Rainfed crop production will undoubtedly increase in importance as expanding demand for food and fiber demand intersects with reductions in agriculturally exploitable land and declining water resources. Mitigation of yield reductions, if not increased production on rainfed lands, will become increasingly important in the future.

While the need for improved understanding of rainfed crop production systems becomes more urgent, the complexities inherent in rainfed research continue present an obstacle to the needed research. The development of improved rainfed production systems will require information on potentially complex interactions between the crop and the environment. Since weather and rain vary substantially within and among years, it is necessary to generate many comparisons of environment vs. crop performance.

In this study, we report the design and execution of a rainfed cropping research effort that is designed to increase the volume of information that can be generated in a single growing season. Initial results relating to a two-year implementation of a rainfed matrix experiment with cotton research on the southern high plains of Texas are reported. The system used a series of sequential plantings to allow the researcher to evaluate performance of cotton across and range of environments. Inclusion of a simulated-rain protocol creates an enhanced range of water and thermal environments within a single season.

The study was initiated in 2016 and the results for the first two years of the study, 2016 and 2017 were reported. A total of 56 combinations of plantings and water were established over the two years with 44 planting/water combinations resulting in harvestable yield. Though the two years were relatively wet for the region there was variation in rain across the matrix. As a result of the above average rain amounts, the amounts of the rain simulations were small (<18%) relative to the natural rain. Yield varied across the water/planting matrix though the relationship between study-rain and yield was relatively weak with an R² = 0.35.

The relatively weak relationship between crop water and yield underscores the complexities of the interactions among crops and their environments. While the total water varied across the matrix, the lack of a strong relationship suggests that (1) rain amounts and crop water use were not tightly connected. (2) The relationship between the total amount of rain and its effectiveness is a complex function of the amount and its timing relative to the crop. These relationships are perhaps worth studying. (3) Environmental variables other than rain varied across the matrix in a manner that reduced or masked the importance of water on the crop.

The fact that sequential plantings result in a variety of thermal environments across the matrix complicates, perhaps even negates, the contributions of a rain matrix system for understanding the water/yield relationships in cotton.
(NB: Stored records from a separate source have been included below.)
Na3Th(PO4)(P2O7) (space group P-1); r2SCAN; density: 4.17 g/cm³; energy above competing phases: -1 meV/atom; cohesive energy: 5.58 eV/atom
Li2B4O7 (space group I4_1cd, #110); r2SCAN+rVV10; density: 2.48 g/cm³; energy above competing phases: 0 meV/atom; cohesive energy: 6.34 eV/atom; vs experiment: density = 2.437 g/cm³ (diomignite, calculated from X-ray cell)
kuramite SnCu3S4; r2SCAN; density: 4.72 g/cm³; energy above competing phases: -18 meV/atom; states at Fermi level: 0.48 per eV per atom; vs experiment: density = 4.56 g/cm³ (kuramite, calculated from cell, X-ray)
B2 SnTe; r2SCAN+rVV10; density: 7.14 g/cm³; energy above competing phases: 286 meV/atom; cohesive energy: 2.98 eV/atom; states at Fermi level: 0.70 per eV per atom; vs experiment: SnTe (Fm-3m): density = 6.5 g/cm³, cohesive energy = 568 kJ/mol (heats of formation)
NaZnO3H3 (space group P4_2bc, #106); r2SCAN; density: 3.05 g/cm³; energy above competing phases: -7 meV/atom; cohesive energy: 3.63 eV/atom
LuSeCl (space group P2_1/m, #11); PBE; density: 4.75 g/cm³; energy above competing phases: 73 meV/atom; cohesive energy: 4.69 eV/atom
α-cristobalite GeO2; r2SCAN; density: 3.94 g/cm³; energy above competing phases: 72 meV/atom; cohesive energy: 4.93 eV/atom; vs experiment: GeO2 (amorphous): density = 3.629 g/cm³; GeO2 (phase not stated): cohesive energy = 5.01 eV per atom (heats of formation)
Rh3Ca2Na2H12 (space group Fmmm, #69); r2SCAN; density: 4.07 g/cm³; energy above competing phases: 17 meV/atom; cohesive energy: 3.20 eV/atom; states at Fermi level: 0.10 per eV per atom
AlGaNa2Si2O8 (space group P2_1, #4); r2SCAN; density: 3.01 g/cm³; energy above competing phases: 8 meV/atom; cohesive energy: 5.65 eV/atom
MgCaSi (space group F-43m, #216); r2SCAN; density: 2.01 g/cm³; energy above competing phases: 91 meV/atom; cohesive energy: 3.23 eV/atom
InPd2Sr2 (space group C2/c, #15); r2SCAN; density: 6.50 g/cm³; energy above competing phases: -37 meV/atom; cohesive energy: 3.55 eV/atom; states at Fermi level: 0.31 per eV per atom
Ca2PN3 (space group Cmc2_1, #36); r2SCAN; density: 3.08 g/cm³; cohesive energy: 4.88 eV/atom
SrS2C2N2 (space group C2/c, #15); r2SCAN; density: 2.52 g/cm³; energy above competing phases: 144 meV/atom; cohesive energy: 5.21 eV/atom
Rb2H2TeSe (space group Pm, #6); r2SCAN+rVV10; density: 3.88 g/cm³; energy above competing phases: 30 meV/atom; cohesive energy: 2.66 eV/atom
Ca2Os2I (space group P63/mmc); r2SCAN+rVV10; density: 7.41 g/cm³; energy above competing phases: -4 meV/atom; cohesive energy: 5.17 eV/atom; states at Fermi level: 0.22 per eV per atom
CuNbTi2 (space group Fm-3m, #225); r2SCAN; density: 6.74 g/cm³; energy above competing phases: 127 meV/atom; cohesive energy: 4.88 eV/atom; states at Fermi level: 0.92 per eV per atom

This is not totally unexpected and results from additional years of study should help to understand not only rain but its interaction with other environmental factors in defining cotton production in a rainfed setting. The data from additional years of a rain matrix, with a broader range of natural rainfall and temperatures, may provide the basis for a more complete assessment of the utility of the approach.

A strength of a rain matrix design is that it is linearly scalable. While it can be implemented on a one-hectare field with a few varieties, it could also be readily expanded to screen a hundred varieties on 60 hectares. The goal of the rain matrix was to enhance the number of plant/environment response pairs that can be generated in a research setting. The multiple plantings and rain simulations over the two years produced a total of 44 plant/environment pairs, as compared with the two plant/environment pairs that would have resulted without the matrix design. In spite of the confounding elements of rain vs effective rain and variable thermal environments associated with the approach, we conclude that a rain matrix design might be useful in the study of rainfed cropping.